Hibron

Decision Theory FAQ

In the last chapter of his book "Utility Theory for Decision Making," Peter Fishburn published a concise rendering of Leonard Savage's proof that "rational" preferences over events implied that one behaved "as if" he (or she) was obeying Expected Utility Theory. He furthermore proved that following Savage's axioms implied that your utility function is bounded (he attributes this extension of the proof, in its essence, to Savage). So Subjective Expected Utility Theory has an answer to the St. Petersburg Paradox "built in" to its axioms. That seems like a point well worth mentioning in this article.

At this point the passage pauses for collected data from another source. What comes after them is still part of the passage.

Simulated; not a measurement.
{"formula": "MgFe2PdO6", "space_group": "R3", "property": "Bader charges", "method": {"name": "r²SCAN+U (U = 2.5 eV on Fe), with Bader's analysis of the density", "program": "our DFT code", "known_error": "In our tests on over 100 crystals, our DFT code's and VASP's mean charges of an element differed by 0.01 e in the median, and by about 0.3 e at most, in perchlorates, where our DFT code's match a calculation with all the electrons."}, "notes": ["A Bader charge is not an oxidation state: in a salt it's usually smaller, and in an alloy it also counts how the atoms share the space.", "Our own script averages the atoms' charges, and gives any maximum of the density on a bond between two like atoms of a non-metal or metalloid to those atoms.", "The remaining notes are on the crystal's structure and ground state.", "In our tests on oxides, the gap in r²SCAN with a U missed measured ones by 0.5 eV on average, and was about as often too wide as too narrow.", "r²SCAN+U can choose the wrong magnetic order, or give one to a crystal that really has none."], "structure": {"cell": {"a": 5.089, "c": 13.796}, "sites": [["Mg", "3a", 0, 0, 0], ["Fe", "3a", 0, 0, 0.2067], ["Fe", "3a", 0, 0, 0.493], ["Pd", "3a", 0, 0, 0.6968], ["O", "9b", 0.03, 0.3561, 0.7712], ["O", "9b", 0.0375, 0.6759, 0.2694]], "relaxed_in": "r²SCAN+U (U = 2.5 eV on Fe)", "starting_structure": "a calculated one, made by putting other elements into a structure from the Materials Project or the Crystallography Open Database and relaxing it with the learned potential PET-OMat"}, "values": {"mean_charges_e": {"Mg": 1.76, "Fe": 1.92, "Pd": 1.48, "O": -1.18}, "mean_basin_volumes_Å3": {"Mg": 4.5, "Fe": 7.8, "Pd": 11.0, "O": 12.0}}, "ground_state": {"method": "r²SCAN+U", "program": "our DFT code", "energy_above_hull_meV_per_atom": 34, "magnetic_order": "antiferromagnetic"}, "run_times": {"this_property": ["Our DFT code, r²SCAN+U single point with Bader charges (20 atoms, 256 k-points, spin-polarised): 31 s on 16 vCPUs (AMD EPYC)."]}}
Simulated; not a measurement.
{"formula": "Mg2SiO4", "space_group": "Pnma", "property": "the band gap in LAK, TASK, mTASK or HLE17, semilocal stand-ins for a hybrid", "method": {"name": "a meta-GGA made for gaps, starting from the crystal as relaxed in r²SCAN", "program": "VASP 6.6.1", "settings": {"functional": "TASK"}, "run_in": "TASK", "in_general": "Each meta-GGA is self-consistent on the ground state's structure and magnetic order, without spin–orbit coupling. In our tests against measured gaps, mean errors for s–p semiconductors and wide-gap insulators were: TASK +0.1 and −0.5 eV, mTASK +0.4 and +0.5, LAK −0.2 and −2.4, HLE17 −0.3 and −1.7, and r²SCAN −0.6 and −2.5. All were low for oxides with empty d shells, and TASK averaged −0.7 in oxides and fluorides. VASP gives the levels, and our own scripts find the band edges. Any check in GPAW calls Libxc through a wrapper of our own for LAK and HLE17, and makes some of its PAW files afresh."}, "structure": {"cell": {"a": 10.183, "b": 5.974, "c": 4.752}, "sites": [["Mg", "4a", 0, 0, 0], ["Mg", "4c", 0.2233, 0.25, 0.4911], ["Si", "4c", 0.4062, 0.25, 0.9259], ["O", "4c", 0.0535, 0.25, 0.722], ["O", "4c", 0.4084, 0.25, 0.266], ["O", "8d", 0.163, 0.5326, 0.2765]], "relaxed_in": "r²SCAN", "starting_structure": "a measured one from the Crystallography Open Database"}, "values": {"band_gap_in_TASK_in_eV": 7.42, "excess_of_the_least_direct_gap_over_the_band_gap_in_TASK_in_eV": 0}, "notes_on_the_results": {"notes": ["Band gap in TASK, by VASP, on the structure that r²SCAN gave: 7.42 eV, direct, at Γ.", "Band gap in r²SCAN itself, by our DFT code in the ground state: 5.66 eV, direct, at Γ."]}, "run_times": {"this_calculation": ["VASP, TASK ground state and band-edge search (28 atoms, 36 k-points): 9.6 min on 16 vCPUs (AMD EPYC)."]}}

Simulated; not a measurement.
{"formula": "BaMn2C2", "space_group": "I4/mmm", "property": "altermagnetism and spin splitting", "method": {"name": "r²SCAN", "program": "dft", "known_error": "Its classing of a given order agreed with a second analysis for all 137 antiferromagnets in our tests, so it is as sure as the calculated order and structure."}, "notes": ["In the calculated order, spins are opposed in all of the Mn–Mn pairs at 2.61 Å and in none at 3.69 Å. The real crystal's pattern can be another.", "The remaining notes are on the crystal's structure and ground state.", "r²SCAN can give a metal moments that are too large, or that the real one lacks, and can choose the wrong order."], "values": {"is_altermagnet": false, "largest_spin_moment_within_a_sphere_μB": 2.49}, "structure": {"cell": {"a": 3.693, "c": 11.207}, "sites": [["Ba", "2a", 0, 0, 0], ["Mn", "4d", 0, 0.5, 0.25], ["C", "4e", 0, 0, 0.3189]], "relaxed_in": "r²SCAN", "starting_structure": "a guess, made by putting other elements into a structure that a learned potential had relaxed, and scaling its cell"}, "ground_state": {"method": "r²SCAN", "program": "dft", "energy_above_hull_meV_per_atom": 43, "magnetic_order": "antiferromagnetic"}, "notes_on_the_results": {"notes": ["It isn't an altermagnet, since an inversion takes one spin's atoms to the other's, which makes the two spins' bands the same at every k-point. None of the orders that were searched is one."]}}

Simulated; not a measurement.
{"series": "Exchange of Ph in SiPh(OMe)3 with a co-reactant, in the gas", "what_changes": "the co-reactant", "about": "These values are gathered from the members' own records, and the series may have further members that aren't given here. A pair of members is compared in the methods that have both. The methods disagree on it if two put it in opposite orders, each by more than any stated margin, and it's otherwise too close to tell if one is within that margin. Signs are counted likewise. A percentage is null where the mean size is within the margin. Agreement between methods doesn't show that they're right.", "quantities": [{"quantity": "the reaction's enthalpy at 298 K, in kJ/mol", "methods_and_checks": ["Single points, in Gaussian bases, on PBE0-D3(BJ) structures, with shared vibrational and spin–orbit terms. CCSD(T) is in a triple-zeta basis, with MP2's correction to quadruple zeta. A member may never have been made. The check that follows covers only the members that are marked as within it. On 30 measured exchange enthalpies (nearly all the mean, per ligand, of replacing all of a centre's halides, methyls or hydrides with HF or water), ωB97M-V is off by a mean of 5 kJ/mol (11%), and passes the marks that were set beforehand."], "members": [{"member": "HF, which leaves F on the centre and gives H–Ph", "ωB97M-V": -143.3, "PBE0-D3(BJ)": -134.4, "r²SCAN-D4": -147.8, "ωB97M(2)": -140.5, "CCSD(T)": -143.0}, {"member": "NH3, which leaves NH2 on the centre and gives H–Ph", "ωB97M-V": -58.6, "PBE0-D3(BJ)": -54.1, "r²SCAN-D4": -58.4, "ωB97M(2)": -56.0, "CCSD(T)": -56.9}, {"member": "H2O, which leaves OH on the centre and gives H–Ph", "ωB97M-V": -104.1, "PBE0-D3(BJ)": -97.1, "r²SCAN-D4": -106.5, "ωB97M(2)": -101.8, "CCSD(T)": -103.8}], "agreement": {"margin": 4.0, "all methods": {"on_each_member's_sign": {"agree": 3, "disagree": 0}, "on_each_pair's_order": {"agree": 3, "disagree": 0}}, "PBE0-D3(BJ) against ωB97M-V": {"on_each_member's_sign": {"agree": 3, "disagree": 0}, "on_each_pair's_order": {"agree": 3, "disagree": 0}, "mean_difference": 6.8, "mean_absolute_difference_as_percent_of_the_mean_size": 6.7, "mean_absolute_difference_in_changes_between_members_as_percent_of_their_mean_size": 5.2}, "r²SCAN-D4 against ωB97M-V": {"on_each_member's_sign": {"agree": 3, "disagree": 0}, "on_each_pair's_order": {"agree": 3, "disagree": 0}, "mean_difference": -2.23, "mean_absolute_difference_as_percent_of_the_mean_size": 2.3, "mean_absolute_difference_in_changes_between_members_as_percent_of_their_mean_size": 5.5}, "ωB97M(2) against ωB97M-V": {"on_each_member's_sign": {"agree": 3, "disagree": 0}, "on_each_pair's_order": {"agree": 3, "disagree": 0}, "mean_difference": 2.57, "mean_absolute_difference_as_percent_of_the_mean_size": 2.5, "mean_absolute_difference_in_changes_between_members_as_percent_of_their_mean_size": 0.6}, "CCSD(T) against ωB97M-V": {"on_each_member's_sign": {"agree": 3, "disagree": 0}, "on_each_pair's_order": {"agree": 3, "disagree": 0}, "mean_difference": 0.767, "mean_absolute_difference_as_percent_of_the_mean_size": 0.8, "mean_absolute_difference_in_changes_between_members_as_percent_of_their_mean_size": 1.7}}}, {"quantity": "the saddle point's enthalpy over the separate reactants at 298 K, in kJ/mol", "methods_and_checks": ["Single points, in Gaussian bases, on PBE0-D3(BJ) structures, with shared vibrational and spin–orbit terms. CCSD(T) is in a triple-zeta basis, with MP2's correction to quadruple zeta. A member may never have been made. The check that follows covers only the members that are marked as within it. A check on 9 measured activation energies (of β-hydride elimination from alkyls of B, Al and Ga, and of the decay of SiH4, Si2H6 and GeH4) missed its marks, as only 5 gave a saddle in PBE0. With ωB97M-V added for such saddles, 9 of the same cases give one, and ωB97M-V is off by a mean of 10 kJ/mol (6.3%), and most on Si2H6, whose saddle lies under its products. Its changes between like molecules are 83% off, and too few are clear for a verdict. Any complex of the two reactants isn't calculated here. Where a Lewis acid meets a base such as NH3 or H2O, the barrier from their complex can be higher by 100 kJ/mol or more."], "members": [{"member": "HF, which leaves F on the centre and gives H–Ph", "ωB97M-V": 115.9, "PBE0-D3(BJ)": 110.5, "r²SCAN-D4": 92.1, "ωB97M(2)": 122.8, "CCSD(T)": 127.8}, {"member": "NH3, which leaves NH2 on the centre and gives H–Ph", "ωB97M-V": 185.0, "PBE0-D3(BJ)": 172.9, "r²SCAN-D4": 167.8, "ωB97M(2)": 189.9, "CCSD(T)": 190.0}, {"member": "H2O, which leaves OH on the centre and gives H–Ph", "ωB97M-V": 147.6, "PBE0-D3(BJ)": 138.8, "r²SCAN-D4": 124.6, "ωB97M(2)": 152.5, "CCSD(T)": 154.3}], "agreement": {"margin": 4.0, "all methods": {"on_each_member's_sign": {"agree": 3, "disagree": 0}, "on_each_pair's_order": {"agree": 3, "disagree": 0}}, "PBE0-D3(BJ) against ωB97M-V": {"on_each_member's_sign": {"agree": 3, "disagree": 0}, "on_each_pair's_order": {"agree": 3, "disagree": 0}, "mean_difference": -8.77, "mean_absolute_difference_as_percent_of_the_mean_size": 5.9, "mean_absolute_difference_in_changes_between_members_as_percent_of_their_mean_size": 9.7}, "r²SCAN-D4 against ωB97M-V": {"on_each_member's_sign": {"agree": 3, "disagree": 0}, "on_each_pair's_order": {"agree": 3, "disagree": 0}, "mean_difference": -21.3, "mean_absolute_difference_as_percent_of_the_mean_size": 14.3, "mean_absolute_difference_in_changes_between_members_as_percent_of_their_mean_size": 9.6}, "ωB97M(2) against ωB97M-V": {"on_each_member's_sign": {"agree": 3, "disagree": 0}, "on_each_pair's_order": {"agree": 3, "disagree": 0}, "mean_difference": 5.57, "mean_absolute_difference_as_percent_of_the_mean_size": 3.7, "mean_absolute_difference_in_changes_between_members_as_percent_of_their_mean_size": 2.9}, "CCSD(T) against ωB97M-V": {"on_each_member's_sign": {"agree": 3, "disagree": 0}, "on_each_pair's_order": {"agree": 3, "disagree": 0}, "mean_difference": 7.87, "mean_absolute_difference_as_percent_of_the_mean_size": 5.3, "mean_absolute_difference_in_changes_between_members_as_percent_of_their_mean_size": 10.0}}}]}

Even granting that it is possible for cosmic rays to flip any given bit, or any sequence of bits, in a computer's memory, it is far from clear to me that the probability of this happening approaches 1 over the lifetime of the universe. It isn't very hard to come up with cases where an event is both completely possible, and has probability 0: for instance, if I pick a number at random with uniform distribution from the closed interval [0,1], the probability I will pick 1 is 0 even though 1 is as likely a choice as any other option on the interval. And in the concrete case you're referring to, the universe has finite time to flip these bits before it sinks into entropy. Moreover, I wouldn't expect the sequence of datapoints needed to convince an AI that humans are hostile (or whatever) to be invariant across time: as the AI accrued more data, it would plausibly require more data to persuade it to change its mind.